Election Results Unlikely to Dampen Year-End Giving, Experts Say
November 9, 2010 | Read Time: 2 minutes
Now that Republicans have made major gains in the Congressional elections, donors have a better idea of how lawmakers are thinking about taxes—and that could be a major influence in their decision making as the year-end giving push gets into high gear.
In the fall, many experts predicted a surge in year-end giving by wealthy donors who were worried that their taxes would soon rise. Fund raisers said they hoped that donors would expand their charitable donations this year as a way to cushion the effects of a tax increase in 2011 and beyond.
Even though Republicans made low tax rates for the wealthy part of their election pledge, their victories do not mean that wealthy donors now lack a key motivation to give, says Robert F. Sharpe, a Memphis planned-giving consultant.

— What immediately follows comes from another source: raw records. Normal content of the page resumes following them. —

formula  space group  case  theory  remark  result
TaMo2CrN2 (tantalum molybdenum chromium nitride)  P4mm  Pb dopant on a Ta site (PbTa), 1-in-4 replacement  HSE06  doubtful: the k-mesh, or the interpolation on it, may be too coarse  total spin moment per cell 7.441 μ_B
BaSrPdAl  R3m  (11-20) surface, 4.4 Å film  r2SCAN  -  surface energy σ 0.54 J/m^2
KRhTe2  R3m  -  r2SCAN  -  isotropic shear modulus μ (Hill approximation) 24.42 GPa; isotropic Young's modulus in the Voigt–Reuss–Hill (VRH) scheme 62.19 GPa; elastic constant C11 96.84 GPa; elastic constant C12 35.34 GPa; elastic constant C13 25.54 GPa
Cu2CoSnS4  I-42m  -  PBEsol  -  highest spin magnetic moment among all atomic sites 1.856 μ_B
W-Rh-Al compound WRh3Al2  -  (101) thin film, ~11 Å slab cut parallel to {301} of the tetragonal parent structure, with Ti occupying the outermost Al sites  PBEsol  -  mean nearest-neighbour distance 2.522 Å; geometric thickness (center to center of the outermost atoms) 10.31 Å; shortest interatomic distance between a substituted site and the remainder of the film 2.425 Å
Mg-Y-Co compound Mg3Y2Co2  Cmmm  (100) facet, t_film = 3.7 Å  BLYP+SOC  -  D(E) averaged from about 0.2 eV below to about 0.2 eV above E_F 0.982 states/eV per atom; highest spin magnetic moment among all atomic sites 1.007 μ_B; maximum on-site orbital magnetic moment (absolute value) 0.052 μ_B
Ti-Co-Sn compound TiCo6Sn6  P6/mmm  -  PBEsol+DMFT  -  maximum PM-phase persistent d-shell moment 0.583 μ_B; largest instantaneous d-shell magnetic moment 1.736 μ_B; mass enhancement factor 1.526
Ca-La-Ag-Au compound CaLa2Ag3Au3  P-62m  -  PBEsol  -  isotropic aggregate V_P 2.976 km/s; shear sound speed (polycrystalline) 1.231 km/s; θ_D from the mean sound velocity 145.7 K
Sr2FeNiO6 (strontium iron nickel oxide)  Fm-3m  Cu dopant on a Fe site (CuFe), 1-in-4 replacement  WC  doubtful: it includes the strain energy of another functional's geometry  energy of substitution 3.78 eV
Cu-Zn-Al compound Cu2ZnAl2  Pmmn  (100) facet, t_film = 6.1 Å  HSE06  -  theoretical energy gap 0.00 eV
C15 TaCo2  Fd-3m  Al substituting for Co, 1 in 16  HSEsol  doubtful: the run may have ended in a false, metastable or unconverged electronic or spin state  D(E) averaged from about 0.4 eV below to about 0.4 eV above E_F 0.449 states/eV per atom; spin polarization around the Fermi energy 19.42 %; total spin moment per cell 35.46 μ_B; highest spin magnetic moment among all atomic sites 2.193 μ_B
manganese disulphide (MnS2)  P-3m1  ultrathin sheet, 2 monolayers  HSE06  -  net magnetic moment μ 1.00 Bohr magnetons per atom
Tl3TaS3Se  R3m  Cd dopant on a Tl site (CdTl), 1-in-12 replacement  DD-r²SCANH  -  theoretical maximum gap around the Fermi energy 1.436 eV; theoretical electronic gap between occupied and empty levels 1.081 eV; total spin moment per cell 1 μ_B; highest spin magnetic moment among all atomic sites 0.317 μ_B
Cs3RbAu4O4 (cesium rubidium gold oxide)  Imm2  -  HSE06  -  mean atomic volume 26.9 Å3/atom
Hg2Zn3Se5 (mercury zinc selenide)  Imm2  -  PBEsol  -  lowest q = 0 optical phonon frequency ν_opt (minus sign if imaginary) 24.55 cm⁻¹
Sc-Ti-Pd compound ScTiPd2  P4/mmm  (110) facet, t_film = 8.9 Å  HSE06  -  workfunction 3.73 eV
Sr-Ag-Al compound SrAg2Al5  Immm  -  HSE06  -  D(E) averaged from about 0.4 eV below to about 0.4 eV above E_F 0.256 states/eV per atom
Sc4Ga3Si (scandium gallium silicide)  Pmm2  Sb dopant on a Si site (SbSi), 1-in-4 replacement  PET-OMat-S (machine-learned potential)  -  energy of substitution 0.06 eV
alpha-La2W2O9  -  Y dopant on a La site (YLa) (site 1 of 2), 1-in-4 replacement  PBEsol  -  energy of substitution 0.66 eV
KVF2Cl2  P4/mmm  -  PET-OMat-S (machine-learned potential)  -  mean atomic volume 21.6 Å3/atom
TaRh6Pt5  Cmmm  (010) surface, 11.6 Å film  LDA  -  D(E) averaged from about 0.2 eV below to about 0.2 eV above E_F 1.301 states/eV per atom
HfP2O6F2  P-3m1  ultrathin sheet, 3 monolayers  HSE06+D3  -  energy of cleavage 0.20 J/m^2
MoNi2Si3 (molybdenum nickel silicide)  R3m  Nb dopant on a Mo site (NbMo), 1-in-4 replacement  r²SCAN+SOC  -  energy of substitution -0.95 eV
SnGe2Si9  Cm  In substituting for Sn, 1 in 4  r2SCAN  -  a-axis length 17.29 Å; b lattice parameter 3.904 Å; lattice parameter c 7.885 Å; average bond length at the dopant site (4 nearest neighbors) 2.546 Å; change in average atomic volume -0.082 %
B2 TiCo  Pm-3m  Bi dopant on a Ti site (BiTi), 1-in-16 replacement  MS1  doubtful: it includes the strain energy of another functional's geometry  energy of substitution 1.59 eV
Sc2ZrNiAu2Al3  Amm2  (010) facet, t_film = 18.7 Å  optB86b-vdW  -  theoretical energy gap 0.00 eV
NiTi  I4/mmm  -  BEEF-vdW  -  net magnetic moment μ 0.11 Bohr magnetons per atom
scheelite-type calcium molybdenum oxide  -  N dopant on an O site (NO), dopant: N, 6.25%  PBEsol  -  total spin moment per cell 1 μ_B; highest spin magnetic moment among all atomic sites 0.457 μ_B
Ti-Nb-Mo-Ag compound TiNb2Mo4Ag  C2/m  -  MS-B86bl  -  theoretical energy gap 0.00 eV
Au9Cu  P2/m  -  r2SCAN  -  mean nearest-neighbour (NN) distance of gold for a coordination number of 12 2.923 Å
HfTi2VSe8 (hafnium titanium vanadium selenide)  P2/m  ultrathin sheet, 1L  r²SCAN+D3(BJ)  -  formation energy -1.13 eV per atom
CaZnP  C2/m  (001) surface, 12.5 Å film  HSE06  -  valence band maximum below the vacuum level 3.09 eV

First-principles data

According to r2SCAN+rVV10 shifted to the HSE06 gap, monoclinic Cl6 I1 Pu1 (C2/m) has a refractive index n (λ → ∞) of 2.23, an ε∞ of 4.97, a RI at 589 nm of 2.38, a long-wavelength refractive-index anisotropy of 0.184, a Δn at 589 nm of 0.755 and an absorption threshold for vertical transitions at α = 1 μm⁻¹ of 0.88 eV.
At the r2SCAN+rVV10 shifted to the HSE06 gap level, monoclinic S1 Se2 (P2₁) shows a refractive index n (λ → ∞) of 2.76, an ε∞ of 7.63, a RI at 589 nm of 3.15, a long-wavelength refractive-index anisotropy of 0.795, a Δn at 589 nm of 1.025 and an absorption threshold for vertical transitions at α = 1 μm⁻¹ of 2.26 eV.
According to r2SCAN shifted to the HSE06 gap, monoclinic F7 Pt1 Y1 (P2₁/c) has a refractive index n (λ → ∞) of 1.62, an ε∞ of 2.62, a RI at 589 nm of 1.64, a long-wavelength refractive-index anisotropy of 0.012, a Δn at 589 nm of 0.013 and an Abbe number of 48.
At the r2SCAN shifted to the HSE06 gap level, monoclinic Lu4 N2 S3 (C2/m) shows a refractive index n (λ → ∞) of 2.44, an ε∞ of 5.95, a RI at 589 nm of 2.56, a long-wavelength refractive-index anisotropy of 0.060, a Δn at 589 nm of 0.079 and an absorption threshold for vertical transitions at α = 1 μm⁻¹ of 3.36 eV.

For example, Mr. Sharpe notes, Republicans are unlikely to block from taking effect a tax provision that requires people with high incomes to limit their charitable and other deductions by 3 percent of the amount by which their income exceeds an annual threshold of about $160,000.

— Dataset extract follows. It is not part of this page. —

When Li2RhAl (space group F-43m) (r2SCAN structure) is calculated with HSE06, the ballistic conductance per unit area across the (001) plane is 0.819 ×10¹⁵ S/m², the ballistic conductance per unit area across the (110) plane is 0.770 ×10¹⁵ S/m² and the ballistic conductance per unit area across the (111) plane is 0.779 ×10¹⁵ S/m². When PdBa₂ (space group Pnma, #62) (r2SCAN-relaxed structure, b < a < c) is calculated with HSE06, the ballistic conductance per unit area across the (111) plane is 0.224 ×10¹⁵ S/m². We ran HSE06 on Os₂LuSi₂ (space group I4/mmm, #139) (r2SCAN-optimized geometry) and found that its ballistic conductance per unit area across the (001) plane is 0.668 ×10¹⁵ S/m², its ballistic conductance per unit area across the (100) plane is 0.541 ×10¹⁵ S/m², its ballistic conductance per unit area across the (110) plane is 0.502 ×10¹⁵ S/m², its ballistic conductance per unit area across the (101) plane is 0.570 ×10¹⁵ S/m² and its ballistic conductance per unit area across the (111) plane is 0.514 ×10¹⁵ S/m². We ran RPBE on rock salt zirconium monophosphide (remark: not checked against measurements) and found that its ballistic conductance per unit area across the (001) plane is 0.683 ×10¹⁵ S/m², its ballistic conductance per unit area across the (110) plane is 0.781 ×10¹⁵ S/m², its ballistic conductance per unit area across the (111) plane is 0.827 ×10¹⁵ S/m² and its ⟨G/A⟩ in the ballistic limit, averaged over all plane normals is 0.776 ×10¹⁵ S/m². We ran r²SCAN+SOC on TlPd₂Li (space group I4/mmm, #139) (r2SCAN-optimized geometry) and found that its ballistic conductance per unit area across the (001) plane is 0.828 ×10¹⁵ S/m², its ballistic conductance per unit area across the (100) plane is 0.447 ×10¹⁵ S/m², its ballistic conductance per unit area across the (110) plane is 0.512 ×10¹⁵ S/m², its ballistic conductance per unit area across the (101) plane is 0.570 ×10¹⁵ S/m² and its ballistic conductance per unit area across the (111) plane is 0.542 ×10¹⁵ S/m². We ran r²SCAN+SOC on NiYGe₂ (space group Cmcm, #63) (r²SCAN geometry, a < c < b setting) and found that its ballistic conductance per unit area across the (001) plane is 0.563 ×10¹⁵ S/m², its ballistic conductance per unit area across the (100) plane is 0.545 ×10¹⁵ S/m², its ballistic conductance per unit area across the (010) plane is 0.375 ×10¹⁵ S/m², its ballistic conductance per unit area across the (110) plane is 0.541 ×10¹⁵ S/m², its ballistic conductance per unit area across the (101) plane is 0.545 ×10¹⁵ S/m² and its ballistic conductance per unit area across the (011) plane is 0.557 ×10¹⁵ S/m². When FeB-type YNi (space group Pnma) (r2SCAN structure, axes b < c < a) is calculated with r²SCAN+SOC, the ballistic conductance per unit area across the (001) plane is 0.352 ×10¹⁵ S/m², the ballistic conductance per unit area across the (100) plane is 0.495 ×10¹⁵ S/m², the ballistic conductance per unit area across the (010) plane is 0.554 ×10¹⁵ S/m², the ballistic conductance per unit area across the (110) plane is 0.570 ×10¹⁵ S/m², the ballistic conductance per unit area across the (101) plane is 0.424 ×10¹⁵ S/m² and the ballistic conductance per unit area across the (011) plane is 0.489 ×10¹⁵ S/m². When LaZnGa (space group P63/mmc) (r2SCAN structure) is calculated with PBEsol, the ballistic conductance per unit area across the (0001) plane is 0.171 ×10¹⁵ S/m², the ballistic conductance per unit area across the (10-10) plane is 0.274 ×10¹⁵ S/m², the ballistic conductance per unit area across the (11-20) plane is 0.283 ×10¹⁵ S/m² and the ballistic conductance per unit area across the (10-11) plane is 0.267 ×10¹⁵ S/m². When Re₃N (space group P-6m2, #187) is calculated with TASK (remark: not checked against measurements), the ballistic conductance per unit area across the (0001) plane is 0.983 ×10¹⁵ S/m², the ballistic conductance per unit area across the (10-10) plane is 0.725 ×10¹⁵ S/m², the ballistic conductance per unit area across the (11-20) plane is 0.737 ×10¹⁵ S/m², the ballistic conductance per unit area across the (10-11) plane is 0.814 ×10¹⁵ S/m² and the ⟨G/A⟩ in the ballistic limit, averaged over all plane normals is 0.879 ×10¹⁵ S/m². When ScHCl (space group R-3m, #166) (r2SCAN-optimized geometry) is calculated with LAK (remark: without dispersion, so weakly bound layers or chains may lie too far apart), the ballistic conductance per unit area across the (0001) plane is 0.00711 ×10¹⁵ S/m², the ballistic conductance per unit area across the (10-10) plane is 0.115 ×10¹⁵ S/m², the ballistic conductance per unit area across the (11-20) plane is 0.115 ×10¹⁵ S/m² and the ballistic conductance per unit area across the (10-11) plane is 0.114 ×10¹⁵ S/m². We ran HSE06 on HfCo2Si2 (space group I4/mmm) (r2SCAN structure) and found that its ballistic conductance per unit area across the (001) plane is 0.711 ×10¹⁵ S/m², its ballistic conductance per unit area across the (100) plane is 0.466 ×10¹⁵ S/m², its ballistic conductance per unit area across the (110) plane is 0.440 ×10¹⁵ S/m², its ballistic conductance per unit area across the (101) plane is 0.499 ×10¹⁵ S/m² and its ballistic conductance per unit area across the (111) plane is 0.473 ×10¹⁵ S/m². When Rh₃Te₈ (space group R-3, #148) (r2SCAN-optimized geometry) is calculated with r2SCAN (remark: without dispersion, so weakly bound layers or chains may lie too far apart), the ballistic conductance per unit area across the (0001) plane is 0.102 ×10¹⁵ S/m², the ballistic conductance per unit area across the (10-10) plane is 0.228 ×10¹⁵ S/m², the ballistic conductance per unit area across the (11-20) plane is 0.226 ×10¹⁵ S/m² and the ballistic conductance per unit area across the (10-11) plane is 0.197 ×10¹⁵ S/m².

Knowing that their charitable deductions are likely to be limited next year—in effect, making it more expensive to donate—could prompt some wealthy people to make a large gift on or before December 31.
In addition, Matthew J. Dolan, a Washington tax consultant, and other tax experts believe that the new Congress, however divided, is likely to extend for 2010 a series of tax provisions that expired last year. One of those provisions likely to prompt some big new gifts before December 31 is a measure that enables retired people to make tax-free contributions to charity of up to $100,000 from their individual retirement accounts.

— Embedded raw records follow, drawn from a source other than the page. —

Simulation summary

We ran r²SCAN on Cs₃VO₄ (cesium vanadium oxide) [Imm2] and found that its formation energy from the elements is -2.35 eV/atom.
When M'-LuTaO₄ [P2/c] ((010) plane strained biaxially by -1.5%) is calculated with PET-MAD-S 1.6+D3(BJ) (machine-learned potential), the strain-induced change in total energy is 6.153 meV per atom and the half-trace of the in-plane stress tensor (compression negative) is -5.747 GPa.
We ran r²SCAN on InAlO3 [R3c] (-3% biaxial strain in the (10-10) plane) and found that its ε(0) is 13.3.
We ran HSE on ZnSnAsP [I2₁2₁2₁] (uniaxially strained by +2.4% along [100]) and found that its calculated energy gap is 1.08 eV.
When ZnSe [P63/mmc] is calculated with HSE, the calculated energy gap is 1.05 eV. Measurements on ZnSe (F-43m) find a band gap of 2.58 eV (298 K).
When Sn₂H₂Cl₄ [P2₁/c] (pressure: 1 GPa) is calculated with rev-vdW-DF2, the calculated energy gap is 3.12 eV.
When Cd₂HgSe₃ (cadmium mercury selenide) [P3m1] is calculated with GGA-PBEsol, the G_VRH is 14.75 GPa, the modulus of elasticity (Hill average) is 40.44 GPa, the C11 is 76.78 GPa, the C12 is 42.31 GPa, the C13 is 37.30 GPa and the C33 is 80.47 GPa.
When Zr₄C₂NO [R3̄m] is calculated with SevenNet-l3i5 (machine-learned potential), the volume is 12.9 A^3/atom.
When Hg2Mg3Te5 [R3m] is calculated with GGA-PBEsol, the volume is 33.9 A^3/atom.
When FePtF₆ (iron platinum fluoride) [R3̄] is calculated with SCAN, the calculated energy gap is 0.00 eV.
We ran HSE on SrCu₃Ge₄O₁₂ [Im3̄] (remark: doubtful: it includes the strain energy of another functional's geometry) and found that its formation energy from the elements is -1.57 eV/atom.
We ran r²SCAN on Cu₂HgPbS₂Te₂ [Fmm2] and found that its volume is 26.5 A^3/atom.
We ran EAM (force field) on Fe₂Ni₇ intermetallic [P6̄2m] ((101̄0) plane strained biaxially by +2.4%) and found that its volume is 11.3 A^3/atom.
When ZrSn₂PtSe₈ (zirconium tin platinum selenide) [P2/m] is calculated with r2SCAN+rVV10 (remark: doubtful: it includes the strain energy of another functional's geometry), the formation energy from the elements is -0.68 eV/atom.
When wilkmanite (Ni₃Se₄) [C2/m] is calculated with HSE, the calculated energy gap is 0.00 eV. In experiments on it, the band gap is 0 eV (metallic, no gap).
When W₂SnS₆ (tungsten tin sulfide) [P3m1] ((0001) plane strained biaxially by -2%) is calculated with rSCAN (remark: doubtful: the gap is so narrow that the bands may be crossed or inverted), the calculated energy gap is 0.05 eV.
When Ca2Ge4Se3S3 [P2/m] (on the lattice of Ca2Sn4Se3S3) is calculated with LDA, the harmonic average of the effective mass of holes over crystal directions is 0.283 mₑ.
When S [R3̄] (pressure: 1.5 GPa) is calculated with r2SCAN+D3(BJ), the calculated energy gap is 2.08 eV. In the lab, S (orthorhombic, Fddd) at ambient pressure shows a band gap of 2.6 eV.
We ran r2SCAN-L on Co₇Al₂ intermetallic [P3̄m1] (ferromagnetic configuration) and found that its magnetization M is 1.12 μB/atom.
We ran PET-OMat-S (machine-learned potential) on Co₂CrGaO₆ (cobalt chromium gallium oxide) [R3] and found that its bulk modulus K is 198 GPa.
When Hf₂Pt₂Co₂ZnGa [P4̄m2] is calculated with LDA, the magnetization M is 0.16 μB/atom.
When PbSnZn₂Te₄ (lead tin zinc telluride) [C2/m] is calculated with HSE (remark: doubtful: it includes the strain energy of another functional's geometry), the formation energy from the elements is -0.29 eV/atom.
When AlIn2N2P [Imm2] is calculated with SevenNet-l3i5 (machine-learned potential), the θD from the mean sound velocity is 348.1 K.
When B₄NP₂Sb [Pmm2] is calculated with PET-MAD-S 1.6 (machine-learned potential), the formation energy from the elements is 0.06 eV/atom.
When rhombohedral ErOF is calculated with DD-r2SCANH, the calculated energy gap is 6.96 eV.
When MoAu₅ intermetallic [P6̄2m] ((0001) plane strained biaxially by -1%) is calculated with GGA-PBEsol, the electronic DOS in a window of about ±0.2 eV centered on the Fermi energy is 0.469 states/eV per atom, the spin polarisation in the vicinity of the Fermi level is 13.75 %, the highest spin moment of any atom is 0.708 μB, the strain-induced change in total energy is 3.562 meV per atom and the half-trace of the in-plane stress tensor (compression negative) is -3.677 GPa.
When CrTi3C2N2 [P3m1] (on the lattice of CrMo3C2N2) is calculated with WC, the calculated energy gap is 0.00 eV.
We ran LDA on RbAgC₂ (rubidium silver carbide) [P4₂/mmc] and found that its volume is 24.2 A^3/atom.
We ran HSE on LiZnCdGaSe4 [I-4] (+0.75% biaxial strain in the (110) plane) and found that its calculated Eg (direct) is 2.478 eV, its harmonic average of the effective mass of holes over crystal directions is 0.431 mₑ, its strain-induced change in total energy is 0.712 meV per atom and its half-trace of the in-plane stress tensor (compression negative) is 0.611 GPa.
When Cu₂HgAl₂S₅ (copper mercury aluminum sulfide) [Cm] (Cm ordered phase, 53% dissimilar pairs) is calculated with MACE-MPA-0 (machine-learned potential), the volume is 20.7 A^3/atom.
We ran PBEsol+DMFT on Sr₂CoB₂O₆ [C2/m] ((001) plane strained biaxially by -1.5%) and found that its largest persistent d-electron local moment in the paramagnet is 2.863 μB and its max. instantaneous d moment is 2.889 μB.
We ran HSE on Si₉C₇ [P3m1] (in the Ge₉C₇ lattice) and found that its calculated energy gap is 0.00 eV.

What’s more, many of the same incentives to make a big gift this year remain in place, regardless of the changes in Congress. With recovery in the stock market, for instance, many donors can do well financially by donating securities that have risen sharply in value over the past year, thus avoiding the capital-gains tax they would face by cashing in the stock, Mr. Sharpe says.
Other donors will take advantage of a provision that, beginning this year, allows wealthy people to shift money from a tax-deferred individual retirement account into a Roth IRA. Roth IRA’s are created with after-tax income and provide tax-free income to people in retirement; however, a person owes taxes on any money moved from a tax-deferred to a Roth retirement account.
By making a large charitable gift, a donor can reduce or even eliminate the taxes owed on a Roth IRA conversion.
Suzanne Perry contributed to this article.